Here are questions to ask:
- Is the design unique or a template?
- Is the back-end functionality a pre-packaged system or customized to your needs?
- Is this only a design or is the entire website being developed from A to Z?
- Is the website designed to be search engine-friendly?
If the website is a custom design, with custom development work, is being built from A to Z, and is search engine friendly, then you are getting a very good deal.
Otherwise, it’s just one more e-commerce site that will need to be re-designed in about 1 year because it looks like 100 others.
yes, but it does depend on the complexity and your specifications. I’m completely rewriting a website and have so far charged the client far more than that – and it’s only half completed. It’s a pretty big, fairly complex commercial site though.
If they are writing your site keep in contact with whoever’s writing it, just to make sure it’s going as you expected and the finished design is what you envisioned. They should be doing their own testing but check frequently that it’s usable – it’s easy for the developer to change something that breaks something else. If there are things you don’t like tell them so they can fix it sooner rather than wait to near the end of the project when it may be a lot more complex to change.
To be honest, he’s probably not charging enough. There are a lot of unreasonable expectations out there about what a good web developer’s work is worth.
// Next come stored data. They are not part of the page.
Simulation summary

HSE06@PBE gives MgZn5S3Te3 in P3m1 a calculated smallest direct gap of 1.302 eV.
ωB97X predicts that trigonal AuAgCl6 in P312, no. 149 (at 1.5 GPa) (remark: doubtful) has a calculated smallest direct gap of 5.505 eV.
HSE03 gives monoclinic CdN3 in P2_1/c, no. 14 a calculated smallest direct gap of 2.195 eV.
PBE0 predicts that monoclinic AlGaTa2O8 in Cm, no. 8 has a calculated smallest direct gap of 6.794 eV.
PBEsol0 gives orthorhombic Nb2MoO8 in Cmm2, no. 35 (using the V2MoO8 cell parameters) a calculated smallest direct gap of 3.924 eV and a median of the optical transition energies of 8.537 eV.
r2SCAN+rVV10+SOC predicts that monoclinic Sn6H18F2N2Pd in C2/m, no. 12 has a calculated smallest direct gap of 2.416 eV.
HSE12 predicts that rhombohedral GaAl4P4As in R3m, no. 160 has a calculated smallest direct gap of 3.048 eV.
HSE06+D3 gives orthorhombic CS2 in Pnma, no. 62 a calculated smallest direct gap of 4.332 eV and a hole effective mass mh* harmonically averaged over directions of 2.127 m_0.
DFT-LDA gives triclinic Pb5SiO8 in P-1, no. 2 a calculated smallest direct gap of 2.245 eV.
HSE06@PBE gives trigonal In6GaAlN8 in P3m1, no. 156 (+2.4% biaxial strain in (0001), no Poisson relaxation) a calculated smallest direct gap of 1.053 eV.
PBE0 gives triclinic C8H8N18O8 in P-1, no. 2 (+2% biaxial strain in (001), no Poisson relaxation) a calculated smallest direct gap of 3.787 eV.
DFT-LDA predicts that rhombohedral HfOI2 in R3m, no. 160 (at 0.5 GPa) has a calculated smallest direct gap of 0.963 eV.
SG4 predicts that Pb4Sn3S6Se in Cm (-2% uniaxial strain along [010]) (remark: doubtful: the k-points may have missed a band edge, or a crossing of bands) has a calculated smallest direct gap of 0.405 eV.
HSE predicts that triclinic HfZrMo2O10 in P-1, no. 2 has a calculated smallest direct gap of 3.708 eV.
GW (G₀W₀@PBE) predicts that monoclinic C26H28N4O2 in P2_1/c, no. 14 (at 0.5 GPa) has a calculated smallest direct gap of 3.358 eV.
TASK gives rhombohedral Mg2YSbO6 in R3, no. 146 (sheared by +2.4% between the [0001] and [1-100] axes) a calculated smallest direct gap of 5.672 eV.
HSE06+D3 predicts that monoclinic C5H11NO5 in Cc, no. 9 has a calculated smallest direct gap of 7.065 eV.
TASK predicts that triclinic C12H12N2Te2 in P-1, no. 2 has a calculated smallest direct gap of 2.155 eV.
LC-ωPBE gives WS2 in P-6m2 a calculated smallest direct gap of 6.336 eV. Experiment gives WS2 (P63/mmc) a smallest direct gap of 1.97 eV (roughly, as the A exciton's energy, at an unstated temperature, by spectroscopic ellipsometry, on exfoliated multilayer flakes).
rev-vdW-DF2 gives trigonal InAl6BN8 in P3m1, no. 156 a calculated smallest direct gap of 1.400 eV.
HSE predicts that orthorhombic GeSe2 in Fdd2, no. 43 (+2.4% (100) biaxial strain) has a calculated smallest direct gap of 2.597 eV. In experiments on unstrained GeSe2 (P21/c), the band gap is 2.5 eV (crystalline).
r²SCAN gives RbReO4 in I41/a (+2% biaxial strain in the (100) plane) a calculated smallest direct gap of 4.738 eV.
TASK predicts that monoclinic Rb3KCu2Sb2 in Pm, no. 6 has a calculated smallest direct gap of 1.988 eV.
mBJ predicts that rhombohedral Mg2Zn2S3Se in R3m, no. 160 has a calculated smallest direct gap of 3.493 eV.
evGW0@r2SCAN predicts that orthorhombic La4PtO8 in Cmmm, no. 65 has a calculated smallest direct gap of 3.702 eV.
HSE gives orthorhombic Sr2GeO4 in Fddd, no. 70 (-0.8% uniaxial strain parallel to [100]) a calculated smallest direct gap of 5.333 eV.
HSE06+D3(BJ) gives monoclinic C6H6Se6 in P2_1/c, no. 14 a calculated smallest direct gap of 2.921 eV and a hole effective mass mh* harmonically averaged over directions of 1.527 m_0.
B3PW91 predicts that SnY4S7 in P-3m1 has a calculated smallest direct gap of 2.575 eV.
evGW@r2SCAN predicts that monoclinic In3Al2PSb4 in C2, no. 5 (+3% biaxial strain in (001), no Poisson relaxation) has a calculated smallest direct gap of 0.720 eV.
revTPSS predicts that tetragonal MgCd3S4 in P-4m2, no. 115 has a calculated smallest direct gap of 1.653 eV.
HSE12+SOC gives tetragonal LiMg2AlSe4 in I-4, no. 82 a calculated smallest direct gap of 3.855 eV, a hole effective mass mh* harmonically averaged over directions of 0.658 m_0, a Voigt–Reuss–Hill shear modulus of 19.20 GPa, a polycrystalline Young's modulus (Hill) of 50.55 GPa, a single-crystal elastic constant C11 of 61.88 GPa and a single-crystal elastic constant C12 of 39.24 GPa.
PBEsol+D3(BJ) predicts that orthorhombic Ga3AlP2As2 in Fmm2, no. 42 (+1.5% (100) biaxial strain) has a calculated smallest direct gap of 1.083 eV.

Just check out Rentacoder.com sometime… "I want to make a myspace type clone website"… maximum bid, $500. *rolleyes*
Sure. Most cost much more.
However, usually a individual, small business type can find a much cheaper solution.
see if any ebay store, yahoo store, amazon for sellers option will work. each is MUCH cheaper. Paypal or google checkout provide easy to use payment options that could be integrated into a basic site, but wouldn’t offer a traditional shopping cart.
some webhosting companies have modules with common opensource eccommerce software. You’d have to plug in the setting for your payment system (paypal, checkout, or a regular merchant account/credit card processor). The 3000 is probably for one of these types but with custom look and feel and for the setup and expertise.